== Problem description ==
Find and copy each line of the listing below that has the word "SevenNet" in it.

== Records for the task ==
_ _ _ _
{"compound": "orthorhombic Al2Cu2Rh3Ni", "space_group": "Fmm2, No. 42", "method": "DFT-PBEsol", "enthalpy of formation [eV atom⁻¹]": -0.3}
{"compound": "trigonal Sc3GaB5Al3N12", "space_group": "P31m, No. 157", "method": "MACE-MPA-0 (machine-learned potential)", "enthalpy of formation [eV atom⁻¹]": -0.9}
{"compound": "orthorhombic Al3YN4", "space_group": "Pmmm, No. 47", "method": "DFT (LDA)", "enthalpy of formation [eV atom⁻¹]": -1.5}
{"compound": "monoclinic WZrO4", "space_group": "Pc, No. 7", "method": "DFT-r2SCAN", "enthalpy of formation [eV atom⁻¹]": -2.7}
{"compound": "orthorhombic W3V2ZrSi3", "space_group": "Amm2, No. 38", "method": "DFT-r2SCAN", "enthalpy of formation [eV atom⁻¹]": -0.3}
{"compound": "TaVTe5Se3", "space_group": "P1", "method": "DFT-PBEsol", "remark": "doubtful: it includes the strain energy of another functional's geometry", "enthalpy of formation [eV atom⁻¹]": -0.3}
{"compound": "orthorhombic ordered Ge0.5Si0.5O2", "space_group": "Pmn21, No. 31", "method": "DFT-PBE", "remark": "doubtful: it includes the strain energy of another functional's geometry", "enthalpy of formation [eV atom⁻¹]": -2.0}
{"compound": "La2OS2", "space_group": "Pnma", "method": "DFT-PBEsol", "enthalpy of formation [eV atom⁻¹]": -2.7}
{"compound": "orthorhombic CdZnBe6O8", "space_group": "Imm2, No. 44", "method": "vdW-DF", "enthalpy of formation [eV atom⁻¹]": -2.3}
{"compound": "LiCu3", "space_group": "I4/mmm", "method": "PET-MAD-S 1.6 (machine-learned potential)", "enthalpy of formation [eV atom⁻¹]": 0.0}
{"compound": "tetragonal GaMoAs", "space_group": "I4mm, No. 107", "method": "DFT-PBEsol", "enthalpy of formation [eV atom⁻¹]": -0.3}
{"compound": "Ge2Bi3SbTe8", "space_group": "Pm", "method": "rev-vdW-DF2", "enthalpy of formation [eV atom⁻¹]": -0.2}
{"compound": "CuS2", "space_group": "Pa-3", "method": "SevenNet-l3i5 (machine-learned potential)", "enthalpy of formation [eV atom⁻¹]": -0.1}
{"compound": "rhombohedral InYN2", "space_group": "R-3m, No. 166", "method": "PET-OMAD-S (machine-learned potential)", "enthalpy of formation [eV atom⁻¹]": -0.9}
{"compound": "tetragonal SnO2", "space_group": "P42/nmc, No. 137", "method": "DFT-r2SCAN", "remark": "doubtful: it includes the strain energy of another functional's geometry", "enthalpy of formation [eV atom⁻¹]": -1.7, "expt.": "SnO2 (rutile, P42/mnm): formation enthalpy -138.8 kcal/mol"}
{"compound": "InTe-I", "method": "DFT-PBE", "enthalpy of formation [eV atom⁻¹]": -0.3, "expt.": "formation enthalpy -71.2 kJ/mol, or -0.369 eV/atom (298.15 K, direct synthesis in a calorimetric bomb)"}
{"compound": "orthorhombic SnGeSi2O8", "space_group": "Pmmm, No. 47", "method": "DFT-PBEsol", "enthalpy of formation [eV atom⁻¹]": -2.1}
{"compound": "orthorhombic Al3As2Sb", "space_group": "Imm2, No. 44", "method": "DFT-PBEsol", "enthalpy of formation [eV atom⁻¹]": -0.3}
{"compound": "monoclinic InAlSc3N5", "space_group": "Cm, No. 8", "method": "TPSS", "remark": "doubtful: it includes the strain energy of another functional's geometry", "enthalpy of formation [eV atom⁻¹]": -1.3}
{"compound": "monoclinic Ta2InLuO8", "space_group": "P2, No. 3", "method": "DFT-r2SCAN", "enthalpy of formation [eV atom⁻¹]": -3.1}
{"compound": "CsCl-type NiBe", "method": "DFT (LDA)", "remark": "doubtful: it includes the strain energy of another functional's geometry", "enthalpy of formation [eV atom⁻¹]": -0.5}
{"compound": "monoclinic InSc2N3", "space_group": "C2/m, No. 12", "method": "WC", "remark": "doubtful: it includes the strain energy of another functional's geometry", "enthalpy of formation [eV atom⁻¹]": -1.3}
{"compound": "orthorhombic ordered SnS1.5Se0.5", "space_group": "Pmc21, No. 26", "method": "PBE+D3(BJ)", "enthalpy of formation [eV atom⁻¹]": -0.5}
{"compound": "orthorhombic NiTiGe2", "space_group": "Pmn21, No. 31", "method": "DFT-PBEsol", "remark": "doubtful: it includes the strain energy of another functional's geometry", "enthalpy of formation [eV atom⁻¹]": -0.4}
{"compound": "hexagonal HgK2As", "space_group": "P63/mmc, No. 194", "method": "DFT-PBEsol", "enthalpy of formation [eV atom⁻¹]": -0.2}
{"compound": "rhombohedral SnBi4Ge3O14", "space_group": "R-3m, No. 166", "method": "DFT-PBE", "enthalpy of formation [eV atom⁻¹]": -1.4}
{"compound": "monoclinic PtSnZr2S8", "space_group": "C2/m, No. 12", "method": "PET-OMat-S (machine-learned potential)", "remark": "doubtful: it includes the strain energy of another functional's geometry", "enthalpy of formation [eV atom⁻¹]": -0.9}
{"compound": "Mg3ZnF8", "space_group": "Immm", "method": "SevenNet-l3i5+D3(BJ) (machine-learned potential)", "enthalpy of formation [eV atom⁻¹]": -3.3}
{"compound": "hexagonal AgCs5Se3", "space_group": "P-62m, No. 189", "method": "DFT-r2SCAN", "remark": "doubtful: it includes the strain energy of another functional's geometry", "enthalpy of formation [eV atom⁻¹]": -1.0}
{"compound": "half-Heusler PtHfGe", "method": "PET-MAD-S 1.6 (machine-learned potential)", "enthalpy of formation [eV atom⁻¹]": -1.1}
{"compound": "SiMoN2H4", "space_group": "Amm2", "method": "rev-vdW-DF2", "enthalpy of formation [eV atom⁻¹]": 0.1}
{"compound": "CrB-type VB", "method": "SevenNet-0 (machine-learned potential)", "enthalpy of formation [eV atom⁻¹]": -0.9, "expt.": "formation enthalpy -0.718 eV/atom (298 K)"}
_ _ _ _
== The completed task ==
{"compound": "CuS2", "space_group": "Pa-3", "method": "SevenNet-l3i5 (machine-learned potential)", "enthalpy of formation [eV atom⁻¹]": -0.1}
{"compound": "Mg3ZnF8", "space_group": "Immm", "method": "SevenNet-l3i5+D3(BJ) (machine-learned potential)", "enthalpy of formation [eV atom⁻¹]": -3.3}
{"compound": "CrB-type VB", "method": "SevenNet-0 (machine-learned potential)", "enthalpy of formation [eV atom⁻¹]": -0.9, "expt.": "formation enthalpy -0.718 eV/atom (298 K)"}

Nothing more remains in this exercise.